Core Concepts

Rill and Druid: Better Together

Overview

Rill enables you to leverage all the power of Druid with a serverless cloud service that is simple, secure, and elastic. Rill is designed to fit into your existing analytics ecosystem. You can read from a wide variety of streamed or batch data sources such as Kafka and Big Query, and you can perform analytics using industry standard tools such as Tableau and Looker.

As such, this section introduces the core concepts related to managing your datasources, querying your data and terminology around application integration.

Rill Cloud Console

Rill Cloud Console, RCC, is Rill's console for your Druid cloud database service. From the console, you'll be able to create and access your team workspaces and from a workspace, a user will see all of the datasets available in that workspace.

A quick overview of the main components of RCC will help you get started.

Organization

When your company subscribes to Rill, it is assigned an organization name. Your organization will have one or more administrators.

Workspaces

A workspace is a virtual space for a team of users. User permissions are granted at the workspace level. When a user joins a workspace, they have access to all of the datasets in that workspace.

Workspaces are the perimeter for security. For example, if a workspace is granted permission to read from a BigQuery project, all users in the workspace with Editor privilege will be able to import data from that BigQuery project.

Datasets

A dataset includes any data that imported from an external datasource such as Google BigQuery, AWS, or a Kafka stream. The import is done to Druid via a process called ingestion. This ingestion process applies optimizations to your data and to the Druid configuration of your data to support fast queries.

For example, if your original data is at the millisecond, the import may aggregate to the hour or day. Or you may remove high cardinality columns or apply aggregation approximations such as HLL or Sketch to provide aggregative counts of those high cardinality columns. It will also specify segmentation of the data across the physical Druid cluster to optimize access.

All of these actions are specified at ingestion time, and, if you are in the RCC viewing a dataset, these actions have already been applied to your data.

User Types

Users may have "Admin", "Viewer" or "Editor" privilege.

As an Admin, you can create workspaces and invite users to those workspaces. Alternately, you may whitelist everyone in a particular email domain so that they can log in to Rill without an invitation. Admins may also modify workspace logos and set up security features like API keys & Service Accounts.

As an Editor you'll additionally be able to create new datasets, loading from common warehouses such as BigQuery or Amazon S3 or from streaming solutions such as Kafka.

As a Viewer you'll have fast query access via the Druid SQL Console, command line or programmatic APIs, or visualization tools like Tableau.

Querying your Data

Once your dataset has been created you can query it through a variety of interfaces.

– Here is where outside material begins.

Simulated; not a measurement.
{"formula": "Zn2Sn3O8", "space_group": "C2/m", "property": "elastic stiffness", "method": {"name": "r²SCAN, from the stresses under strains of about 1% with the atoms relaxed, at 0 K", "program": "dft", "known_error": "In our tests of r²SCAN on semiconductors and insulators without moments, the bulk modulus was typically 6% from the measured one (167 crystals), and the shear modulus 4%, mostly too high (57)."}, "notes": ["The constants are the independent ones, in Voigt's notation, with x along a and y in the plane of a and b.", "The first three moduli are a polycrystal's, as Hill's means of Reuss's and Voigt's bounds, and they give the sound speeds and the Debye temperature. The hydrostatic bulk modulus is a single crystal's, in the limit of zero pressure. The minimum conductivity is Cahill's estimate of what vibrations alone would carry in the same solid fully disordered, at high temperature, and isn't the crystal's.", "An elastically stable crystal can still have unstable vibrations.", "The values leave out spin–orbit coupling.", "The remaining notes are on the crystal's structure and ground state.", "The gap of an oxide of Zn, Cd, In or tetravalent Sn in r²SCAN is often half the real one."], "structure": {"cell": {"a": 10.149, "b": 6.315, "c": 5.4, "beta": 111.95}, "sites": [["Zn", "4i", 0.3298, 0, 0.8698], ["Sn", "2a", 0, 0, 0], ["Sn", "4h", 0, 0.262, 0.5], ["O", "4i", 0.115, 0, 0.7416], ["O", "4i", 0.3823, 0, 0.2626], ["O", "8j", 0.1106, 0.2366, 0.2538]], "relaxed_in": "r²SCAN", "starting_structure": "a calculated one from the Alexandria database"}, "values": {"bulk_modulus_GPa": 138, "shear_modulus_GPa": 54.3, "young_modulus_GPa": 144, "poisson_ratio": 0.33, "elastically_stable": true, "elastic_constants_GPa": {"C11": 152, "C12": 101, "C13": 99.1, "C22": 309, "C23": 104, "C33": 262, "C44": 75.5, "C55": 48.3, "C66": 47.4, "C15": -7.4, "C25": -25.7, "C35": -36.5, "C46": -32.6}, "density_g_per_cm3": 6.36, "hydrostatic_bulk_modulus_GPa": 127, "bulk_modulus_bounds_GPa": [127, 148], "shear_modulus_bounds_GPa": [46.3, 62.2], "universal_anisotropy_index": 1.9, "bulk_over_shear_modulus": 2.54, "young_moduli_along_x_y_z_GPa": [98.2, 230, 174], "linear_compressibilities_along_x_y_z_per_TPa": [4.58, 1.32, 1.96], "longitudinal_sound_speed_km_per_s": 5.74, "transverse_sound_speed_km_per_s": 2.92, "mean_sound_speed_km_per_s": 3.27, "debye_temperature_K": 422, "minimum_lattice_thermal_conductivity_W_per_m_K": 1.2}, "ground_state": {"method": "r²SCAN", "program": "dft", "energy_above_hull_meV_per_atom": 84, "magnetic_order": "none"}, "run_times": {"this_property": ["r²SCAN relaxation in a fixed cell for the elastic constants, 9 runs (13 atoms, 126 k-points): from 6 s (1 step) to 17 s (5 steps) on 16 vCPUs (AMD EPYC), summing to 1.8 min."]}}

From within RCC, you can click on Druid Console to query the data from the interactive Druid SQL Console. You can find extensive details on query concepts and best practices via the Apache Druid docs.

Beyond native console querying, you can connect other BI tools and applications to your dataset to create fast and interactive dashboards and reports. More details can be found in our application integration docs.

Rill also provides access to Rill Explore - an easy-to-use interface designed specifically for operational analytics focused on ad hoc data exploration. For more details on Explore, visit our Explore docs section.

You can also query your dataset through API access - this will allow you to connect your own internal tools directly to your Druid database. More details can be found in the Apache Druid API documentation.